Mayawati is leaving no stone unturned to ensure that Muslims join her in a big way. She has already staged massive rallies at Agra, Azamgarh, Saharanpur and Allahabad. In all of them her message has remained the same: she is not just looking at reviving 2007 when the Bahujan Samaj Party got an absolute majority for the first time in the state, but at creating a new social alliance of Dalits and Muslims that would act as the new core of the state politics.
What of the BJP strategy?
Shah’s strategy so far was to push Yadavs towards the Samajwadi Party so that Muslims would be confused over the party’s winnability factor, and hence fail to consolidate behind either Mulayam Singh Yadav or Mayawati, which would benefit the BJP.
This is why the BJP’s strategy regarding Yadavs in Uttar Pradesh was a total reversal of the one followed in Bihar, where the BJP suffered a humiliating loss. In the neighbouring state, where elections were held in 2015, the BJP tried to woo Yadavs.
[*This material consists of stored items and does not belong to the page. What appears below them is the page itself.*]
DFT results

## niobium sulfide (Nb₂S₅) in C2/c
DFT-r2SCAN results
volume: 23.0 Å³/atom

## CaPtAs₂O₈ in C2/m, biaxially strained by +2% in the (001) plane
DFT-PBEsol results
volume: 13.2 Å³/atom

## hafnium telluride (HfTe) in P6̄m2
PET-OMat-S (machine-learned potential) results
volume: 23.6 Å³/atom

## zinc-blende AlP
DFT-PBEsol results
volume: 20.5 Å³/atom

## half-Heusler TiIrSb
PET-OMAD-S (machine-learned potential) results
volume: 19.1 Å³/atom

## Si₂Se₂SO in C2
AM05 results
volume: 22.7 Å³/atom

## Cd4HgSSeTe3 in Cm
SevenNet-0 (machine-learned potential) results
volume: 32.9 Å³/atom

## yttrium platinum phosphide (YPt₃P) in I4mm
DFT-r2SCAN results
volume: 17.3 Å³/atom

## La-Rh-Li compound LaRh₂Li₄ in I4/mmm
DFT-PBEsol results
volume: 15.6 Å³/atom

## Ti3Nb3Ir2 in Pmm2
DFT-PBEsol results
volume: 15.9 Å³/atom

## Ta-Mo-Ru-Ir compound TaMoRu₃Ir₃ in P6̄m2
r2SCAN+D3(BJ) results
volume: 14.2 Å³/atom

## Pd-Co-In compound Pd₂Co₃In₃ in P6̄2m
DFT-r2SCAN results
volume: 16.7 Å³/atom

In Uttar Pradesh, however, the party declared “one family” (that of Mulayam Singh Yadav) and “one caste” (the Yadavs) responsible for all the corruption and lawlessness in the state.
The calculation was this: force the maximum polarisation of Yadavs in favour of the Samajwadi Party so that a large number of Muslims, despite their anger against the state government, will still vote for Yadav’s party thinking that only it could stop the BJP.
This, as Shah’s calculation went, would not only prevent a Muslim-Dalit consolidation, but would also secure the reverse polarisation of non-Yadav Other Backward Classes and upper castes in favour of the saffron party.
It was expected that this strategy would put the BJP neck-and-neck with the Samajwadi Party for power in the elections, leaving the Bahujan Samaj Party stranded with its Jatav core vote, and Congress isolated with its thin presence in the state.
According to a BJP leader, Amit Shah started working on this strategy soon after the party received a severe drubbing in the Bihar Assembly elections last year.
Said the BJP leader, who was privy to a conversation that took place at the party headquarters in Delhi: “The first indication of the party’s changed approach towards Yadav voters of UP came in December last year when Amit Shah snubbed Ramchandra Yadav [a BJP legislator from Uttar Pradesh], who had gone to seek permission to expand the party’s base among Yadavs.”
The leader added: “Shah’s response was shocking. He told Ramchandra Yadav that the party would not give much space to the members of this caste because that might erode the BJP’s core vote base.”
Ramchandra Yadav, who is a BJP MLA from Rudauli, wanted to induct a group of district-level Yadav leaders into the party. “Shah denied him permission,” the BJP leader said.
The strategy of forcing Yadavs to consolidate behind the Samajwadi Party to confuse Muslims appeared to be working well in the beginning, but its weaknesses became evident as soon as Mayawati began her rallies and the Congress pitched for Brahmin votes.
Yet, it is the crisis in the Samajwadi Party that seems to have ended the confusion among Muslims, which may deal a blow to Shah’s electoral strategy. The swelling of the vote base of the Bahujan Samaj Party and a rejuvenation of the Congress in the state, however small, may considerably weaken the BJP’s ability to keep even its upper caste vote base intact.